According to the issue thread about the empty cluster problem, which version of semanticvectors is being used, and on what operating system?

(DOCUMENT SECTION begins)

Peratham / semanticvectors

Automatically exported from code.google.com/p/semanticvectors
Other
0 stars 0 forks source link

Empty Cluster Problem #70

Open GoogleCodeExporter opened 9 years ago

GoogleCodeExporter commented 9 years ago
What steps will reproduce the problem?
1. How to solve empty cluster problem?
2.
3.

What is the expected output? What do you see instead?
I expect 3 clusters using the following command:-
java pitt.search.semanticvectors.ClusterVectorStore -numclusters 3 
docvectors.bin >clusters.txt
But in clusters.txt I am getting only 1 cluster:-
John    1.0

What version of the product are you using? On what operating system?
I am using "semanticvectors-4.0 "  on ubuntu 12.04

Please provide any additional information below.
Although I have 21 documents. I don't want any cluster to be empty. What should 
I do?

Original issue reported on code.google.com by rohitdee...@gmail.com on 3 Oct 2013 at 3:39

GoogleCodeExporter commented 9 years ago
Sometimes this happens due the random initialization used in the k-means 
algorithm.

Things you can try include:
- Rerunning a few times to see if the random initialization changes.
- Try a different number of dimensions.
- Try a different algorithm, e.g., use BuildPositionalIndex or LSA instead of 
BuildIndex.
- Change the cluster initialization around line 95 of ClusterResults.java to be 
round-robin instead of random. (I'd try this myself right now but I'm about to 
get on a plane!)

Original comment by dwidd...@gmail.com on 3 Oct 2013 at 8:12

(DOCUMENT SECTION ends)
(SUPPLIED RECORDS begins)

MgTiSn in #129 by r2SCAN → mass density 4.89 g cm⁻³, energy above the lowest-energy combination of other phases 32 meV per atom, crystal binding energy relative to isolated atoms 3.50 eV/atom, D(E_F) 0.38 per eV per atom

First-principles data

We ran r2SCAN+U on tetragonal KBaCo2O4 (I-4, #82) and found that its min ω_opt(Γ) over both magnetic orders is 91 cm⁻¹ and its spin-phonon shift at the Brillouin zone centre is 77 cm⁻¹.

Computed values

C2HfTa (P4/mmm, #123); DFT (LDA); volume 11 Å³ per atom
Calculated properties

GGA-PBEsol predicts that an antimony-on-tin substitution in rock-salt SeSn (site fraction 1/16) has a unit cell dimension a of 5.942 Å, an average distance from the dopant site to its 6 nearest neighbors of 2.939 Å and a volume change per atom of -0.226 %. GGA-PBEsol predicts that a zirconium-on-hafnium substitution in rhombohedral CaHfAs2 (calcium hafnium arsenide) (R-3m, No. 166) (in-plane biaxial strain of -0.5%, (0001) orientation (pseudocubic {111}), 1-in-7 substitution) has a unit cell dimension a of 3.868 Å, a c lattice constant of 20.27 Å, an average distance from the dopant site to its 6 nearest neighbors of 2.722 Å and a volume change per atom of 0.108 %. GGA-PBE gives a tellurium-on-antimony substitution in rhombohedral Y2Pt2BiSb (yttrium platinum bismuth antimonide) (R3m, No. 160) (site fraction 1/4) a unit cell dimension a of 4.741 Å, a c lattice constant of 23.16 Å, an average distance from the dopant site to its 4 nearest neighbors of 2.937 Å and a volume change per atom of 0.808 %. Experiment gives LiPZn (F-43m) a = 5.779 Å (experimental value quoted from Pearson's Handbook). GGA-PBEsol predicts that half-Heusler LiPZn has a unit cell dimension a of 5.686 Å. GGA-PBE gives an iron-on-cobalt substitution in orthorhombic CoNi3O4 (cobalt nickel oxide) (Cmmm, No. 65) (site fraction 1/4) a unit cell dimension a of 6.015 Å, a b lattice parameter of 8.499 Å, a c lattice constant of 2.980 Å, an average distance from the dopant site to its 6 nearest neighbors of 2.112 Å and a volume change per atom of 0.273 %. GGA-PBE predicts that a nitrogen-on-oxygen substitution (next to 2 Nb and 1 Ta) in orthorhombic TaNbO5 (tantalum niobium oxide) (Pmn21, No. 31) (site fraction 1/20) has a unit cell dimension a of 3.876 Å, a b lattice parameter of 3.938 Å, a c lattice constant of 13.10 Å, an average distance from the dopant site to its 3 nearest neighbors of 2.096 Å and a volume change per atom of 0.424 %. Experiment gives BaSi2 (P6/mmm) a = 4.39, c = 4.83 Å (diffraction). Experiment gives BaSi2 (orthorhombic BaSi2 type, Pnma) a density of 3.54 g/cm³. GGA-PBEsol predicts that hexagonal BaSi2 (barium silicide) (P6/mmm, No. 191) has a unit cell dimension a of 4.092 Å, a c lattice constant of 5.013 Å, a crystal density of 4.420 g cm⁻³, an average nearest-neighbor distance ⟨dNN⟩ of 2.723 Å and a smallest interatomic separation of 2.363 Å. GGA-PBEsol predicts that a tin-on-aluminum substitution in wurtzite AlAs (site fraction 1/24) has a unit cell dimension a of 4.020 Å, a c lattice constant of 6.603 Å, an average distance from the dopant site to its 4 nearest neighbors of 2.669 Å and a volume change per atom of 1.194 %. GGA-PBEsol predicts that monoclinic Ca2AuN (calcium gold nitride) (P21/m, No. 11) has a unit cell dimension a of 3.500 Å, a b lattice parameter of 4.870 Å and a c lattice constant of 9.142 Å. DFT-LDA gives Sn substituting for Al (site 5 of 5) in GaAl5N6 (Cm) (10% Sn) a unit cell dimension a of 11.52 Å, a b lattice parameter of 3.133 Å, a c lattice constant of 7.478 Å, an average distance from the dopant site to its 4 nearest neighbors of 2.124 Å and a volume change per atom of 4.335 %. GGA-PBEsol predicts that rhombohedral ordered Ge0.4Si0.6C (R3m, No. 160) has a unit cell dimension a of 3.145 Å and a c lattice constant of 40.05 Å. GGA-PBEsol gives an aluminum-on-silicon substitution in monoclinic S2Se2SiSn (C2, No. 5) (in-plane biaxial strain of +3%, (001)-oriented ({110} in the tetragonal setting), 1 of 5 sites doped) a unit cell dimension a of 8.011 Å, a b lattice parameter of 9.732 Å, a c lattice constant of 5.689 Å, an average distance from the dopant site to its 4 nearest neighbors of 2.325 Å and a volume change per atom of -0.301 %. DFT-LDA predicts that Ga5N2P2As (R3m) has a unit cell dimension a of 3.576 Å, a c lattice constant of 44.54 Å, a crystal density of 5.186 g cm⁻³, an average nearest-neighbor distance ⟨dNN⟩ of 2.113 Å and a smallest interatomic separation of 1.927 Å. GGA-PBEsol predicts that SnSi4Ge5 (Cm) has a unit cell dimension a of 6.930 Å, a b lattice parameter of 4.001 Å and a c lattice constant of 16.56 Å. GGA-PBE predicts that a zinc-on-indium substitution in a sheet of ordered In0.5Ga0.5Se (site fraction 1/9) has a unit cell dimension a of 3.952 Å, a z_max − z_min of the atomic positions of 5.165 Å, an average distance from the dopant site to its 4 nearest neighbors of 2.481 Å and a ΔA_atom/A_atom of 0.373 %. GGA-PBEsol gives orthorhombic O2Si (Ima2, No. 46) a unit cell dimension a of 9.821 Å, a b lattice parameter of 8.645 Å and a c lattice constant of 5.148 Å. In experiments on Ga2O3 (alpha, R-3c), the density is 6.44 g/cm³. GGA-PBEsol gives rhombohedral Ga2O3 (gallium oxide) (R-3, No. 148) a unit cell dimension a of 5.035 Å, a c lattice constant of 13.90 Å, a crystal density of 6.118 g cm⁻³, an average nearest-neighbor distance ⟨dNN⟩ of 1.919 Å and an average distance from Ga to its 3 nearest neighbors of 1.948 Å. GGA-PBEsol predicts that a carbon-on-nitrogen substitution in trigonal Al2NP (P3m1, No. 156) (site fraction 1/9) has a unit cell dimension a of 3.430 Å, a c lattice constant of 5.856 Å, an average distance from the dopant site to its 4 nearest neighbors of 2.002 Å and a volume change per atom of -0.154 %. GGA-PBEsol predicts that a gallium-on-zinc substitution (site 5 of 6) in trigonal ordered Mg0.25Zn0.75O (P3m1, No. 156) (site fraction 1/18) has a unit cell dimension a of 3.254 Å, a c lattice constant of 20.79 Å, an average distance from the dopant site to its 4 nearest neighbors of 1.890 Å and a volume change per atom of 0.470 %. r2SCAN+D3(BJ) predicts that a cadmium-on-indium substitution (next to 1 In and 3 Te) in trigonal GaIn3Se2Te2 (P3m1, No. 156) (site fraction 1/12) has a unit cell dimension a of 4.103 Å, a c lattice constant of 17.01 Å, an average distance from the dopant site to its 4 nearest neighbors of 2.786 Å and a volume change per atom of -1.100 %. GGA-PBE gives a chlorine-on-carbon substitution (next to 1 Nb and 5 Ta) in orthorhombic ordered Ta0.75Nb0.25C (Cmmm, No. 65) (site fraction 1/16) a unit cell dimension a of 6.413 Å, a b lattice parameter of 9.051 Å, a c lattice constant of 3.201 Å, an average distance from the dopant site to its 6 nearest neighbors of 2.525 Å and a volume change per atom of 3.323 %. PBE+D3(BJ) gives As substituting for Te (3-fold site) in Sb2STe2 (R3m) (7.14% As) a unit cell dimension a of 4.111 Å, a c lattice constant of 28.79 Å, an average distance from the dopant site to its 3 nearest neighbors of 2.743 Å and a volume change per atom of -1.247 %. Experiment gives Cu2SO4 (Fddd) a = 4.748 Å (diffraction, on the paper's own axes). r2SCAN+D3(BJ) predicts that Cu2SO4 (Fddd) has a unit cell dimension a of 4.318 Å, a b lattice parameter of 10.90 Å and a c lattice constant of 14.50 Å. r²SCAN gives an oxygen-on-nitrogen substitution (next to 3 Al and 1 In) in orthorhombic ordered In0.5Al0.5N (Pmn21, No. 31) (with 25% oxygen) a unit cell dimension a of 3.244 Å, a b lattice parameter of 6.131 Å, a c lattice constant of 5.239 Å, an average distance from the dopant site to its 4 nearest neighbors of 2.084 Å and a volume change per atom of 2.034 %. GGA-PBEsol gives an aluminum-on-nickel substitution in hexagonal NiSe (site fraction 1/16) a unit cell dimension a of 3.679 Å, a c lattice constant of 5.109 Å, an average distance from the dopant site to its 8 nearest neighbors of 2.553 Å and a volume change per atom of 1.612 %. Measurements on Hf3N4 (I-43d) find a = 6.701 Å (diffraction). r²SCAN predicts that cubic Hf3N4 (I-43d) has a unit cell dimension a of 6.685 Å. GGA-PBEsol gives trigonal S4SeTeZn6 (P3m1, No. 156) a unit cell dimension a of 3.901 Å and a c lattice constant of 19.23 Å. GGA-PBE predicts that orthorhombic Al3As2Ga3P4 (Pmm2, No. 25) has a unit cell dimension a of 3.952 Å, a b lattice parameter of 3.952 Å and a c lattice constant of 16.72 Å. GGA-PBE gives tetragonal CeAgCuGe2 (cerium silver copper germanide) (I-4m2, No. 119) a unit cell dimension a of 4.235 Å, a c lattice constant of 10.76 Å, a crystal density of 7.864 g cm⁻³, an average nearest-neighbor distance ⟨dNN⟩ of 2.665 Å and a smallest interatomic separation of 2.476 Å. GGA-PBEsol predicts that tetragonal Ga2S2Te (I41md, No. 109) has a unit cell dimension a of 7.084 Å and a c lattice constant of 10.16 Å. GGA-PBE predicts that an aluminum-on-silicon substitution (site 1 of 2) in tetragonal O8ScSi2Ta (I-4m2, No. 119) (with 16.7% aluminum) has a unit cell dimension a of 6.559 Å, a c lattice constant of 6.014 Å, an average distance from the dopant site to its 4 nearest neighbors of 1.740 Å and a volume change per atom of 1.239 %. r²SCAN gives a tungsten-on-niobium substitution in rhombohedral CHfNNb (R3m, No. 160) (site fraction 1/7) a unit cell dimension a of 3.181 Å, a c lattice constant of 15.68 Å, an average distance from the dopant site to its 6 nearest neighbors of 2.231 Å and a volume change per atom of -0.566 %.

(SUPPLIED RECORDS ends)

** WRITTEN ANSWER **
The version is "semanticvectors-4.0", used on ubuntu 12.04.